:: Work order ::
Retype exactly the lines that run from the start of the data to the line holding "PBEsol (GPAW) | 5×3×5 | 3.9 min on 8 CPUs", including both, and only those.

:: Given entries ::
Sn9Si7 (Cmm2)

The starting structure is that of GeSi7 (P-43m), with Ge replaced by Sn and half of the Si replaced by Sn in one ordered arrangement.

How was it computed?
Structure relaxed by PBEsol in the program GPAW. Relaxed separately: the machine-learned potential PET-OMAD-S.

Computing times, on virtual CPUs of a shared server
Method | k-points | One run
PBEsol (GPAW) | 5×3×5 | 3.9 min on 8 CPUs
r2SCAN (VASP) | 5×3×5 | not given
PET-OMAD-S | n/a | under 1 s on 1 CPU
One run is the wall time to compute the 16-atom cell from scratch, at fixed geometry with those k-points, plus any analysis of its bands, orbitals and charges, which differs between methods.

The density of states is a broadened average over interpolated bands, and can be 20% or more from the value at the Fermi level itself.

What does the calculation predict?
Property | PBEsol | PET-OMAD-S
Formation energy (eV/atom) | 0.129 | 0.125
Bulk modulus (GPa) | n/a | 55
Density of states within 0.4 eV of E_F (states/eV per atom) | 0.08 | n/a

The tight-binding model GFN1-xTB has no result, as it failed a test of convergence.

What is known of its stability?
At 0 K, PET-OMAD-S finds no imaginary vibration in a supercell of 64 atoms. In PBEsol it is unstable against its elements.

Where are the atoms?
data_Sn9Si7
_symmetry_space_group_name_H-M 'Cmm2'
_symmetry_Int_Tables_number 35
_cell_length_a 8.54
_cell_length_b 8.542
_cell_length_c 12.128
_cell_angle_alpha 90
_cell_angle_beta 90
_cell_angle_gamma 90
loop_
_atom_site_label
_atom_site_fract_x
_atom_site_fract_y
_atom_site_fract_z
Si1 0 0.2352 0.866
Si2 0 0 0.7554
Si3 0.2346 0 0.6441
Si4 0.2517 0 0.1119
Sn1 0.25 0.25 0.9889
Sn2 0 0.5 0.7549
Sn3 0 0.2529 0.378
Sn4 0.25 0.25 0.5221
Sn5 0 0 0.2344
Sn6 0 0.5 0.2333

:: Your solution ::
Sn9Si7 (Cmm2)

The starting structure is that of GeSi7 (P-43m), with Ge replaced by Sn and half of the Si replaced by Sn in one ordered arrangement.

How was it computed?
Structure relaxed by PBEsol in the program GPAW. Relaxed separately: the machine-learned potential PET-OMAD-S.

Computing times, on virtual CPUs of a shared server
Method | k-points | One run
PBEsol (GPAW) | 5×3×5 | 3.9 min on 8 CPUs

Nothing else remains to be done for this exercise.